Function Non_Color(rngField As Object, intColor As Integer, Optional
Text
As Boolean = False)
Dim intCounter As Integer
Dim rngAct As Range
For Each rngAct In rngField
If Text Then
If rngAct.Font.ColorIndex <> intColor Then
intCounter = intCounter + 1
End If
If rngAct.Interior.ColorIndex <> intColor Then
intCounter = intCounter + 1
End If
End If
Next rngAct
Non_Color = intCounter
End Function

Frank

 

[Tom Ogilvy]

Believe Bob omitted an ELSE statement in his original post. This should do
what you ask.

Function Color_font(rngField As Object, _
intColor As Integer, Optional Text As Boolean = False)
Dim intCounter As Integer
Dim rngAct As Range
For Each rngAct In rngField
If Text Then
If rngAct.Font.ColorIndex <> xlColorIndexAutomatic Then
intCounter = intCounter + 1
End If
Else
If rngAct.Interior.ColorIndex <> xlColorIndexNone Then
intCounter = intCounter + 1
End If
End If
Next rngAct
Color_font = intCounter
End Function

 

[Tom Ogilvy]

Oops, you can remove the IntColor argument

Function Color_font(rngField As Object, _
Optional Text As Boolean = False)
Dim intCounter As Integer
Dim rngAct As Range
For Each rngAct In rngField
If Text Then
If rngAct.Font.ColorIndex <> xlColorIndexAutomatic Then
intCounter = intCounter + 1
End If
Else
If rngAct.Interior.ColorIndex <> xlColorIndexNone Then
intCounter = intCounter + 1
End If
End If
Next rngAct
Color_font = intCounter
End Function

--
Regards,
Tom Ogilvy

Believe Bob omitted an ELSE statement in his original post.
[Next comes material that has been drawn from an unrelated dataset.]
Computed values

r2SCAN gives the tetragonal Fe3B2(100) surface in P4/mbm (outermost layer half a layer of Fe, subsurface B) an E_surf of 3.07 J/m².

This should do
what you ask.

Function Color_font(rngField As Object, _
intColor As Integer, Optional Text As Boolean = False)
Dim intCounter As Integer
Dim rngAct As Range
For Each rngAct In rngField
If Text Then
If rngAct.Font.ColorIndex <> xlColorIndexAutomatic Then
intCounter = intCounter + 1
End If
Else
If rngAct.Interior.ColorIndex <> xlColorIndexNone Then
intCounter = intCounter + 1
End If
End If
Next rngAct
Color_font = intCounter
End Function

 

[Frank Kabel]

Hi
use Tom's code as he added the missing Else statement
Frank

 

[tamsen]

Works like a dream with the added Else statement.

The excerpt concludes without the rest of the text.